More than 1 million people labor in U.S. orchards and fields across the country each year, and in Washington state, agriculture employs about 160,000 people. Thousands are estimated to be in the country illegally, and many farmers say the U.S. crackdown on illegal immigrants has resulted in labor shortages.
Some critics argue that growers would have enough workers if they paid more. Among the 50 states, Washington has the highest minimum wage at $9.04 per hour. Harvest workers are often paid based on how much they pick, but they're guaranteed at least minimum wage.
However, a growing number of farmers have turned to a federal guest-worker program to bring in foreign workers, despite longstanding complaints that it's too cumbersome and expensive to be of any real help. Growers in the program generally must pay a higher wage, plus provide housing and transportation in and out of the country.
In Washington state, Gov.
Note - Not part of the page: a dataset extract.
{"compound": "cubic diamond (C)", "system": "substitutional molybdenum, defect charge +1, spin magnetic moment 1 μB", "method": "GGA-PBEsol", "remark": "rough, as its electronic state depends on the k-points", "interatomic separation r(Mo-C) for the 4 C atoms closest to Mo [Å]": 1.85}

Chris Gregoire has pushed the federal government to enact immigration reform that includes a viable guest-worker program, border protection and a path to citizenship for illegal workers.
Farmers are as close to seeing meaningful immigration reform as they've been in the past decade, said Jon Wyss, who handles labor issues for Gebbers Farms, a large grower in north-central Washington that fired hundreds of workers after it was subject to a federal immigration audit three years ago.
But whether comprehensive reform occurs in Congress next year remains to be seen, so growers must make their voices heard to push for change, he said.
Wyss said national farm groups have joined together to propose a new reform package that would reduce the requirements for growers to recruit workers before turning to a guest-worker program, and would move that program from the purview of the Labor Department to the more farm-friendly Agriculture Department.
He also noted that the American Farm Bureau also supports the package, marking the first time the country's major farm groups are in agreement on the issue.
Speakers at the conference also touched on the state budget, the upcoming legislative session, a new Washington governor, and on the farm bill, which will either have to be extended into next year or passed in the remaining weeks of Congress' session.
The 2008 farm bill expired Sept. 30, but members of the House and Senate have been struggling to reach a deal before the end of the year amid the so-called "fiscal cliff," a looming $500 billion combination of automatic spending cuts and tax increases in the first nine months of next year alone.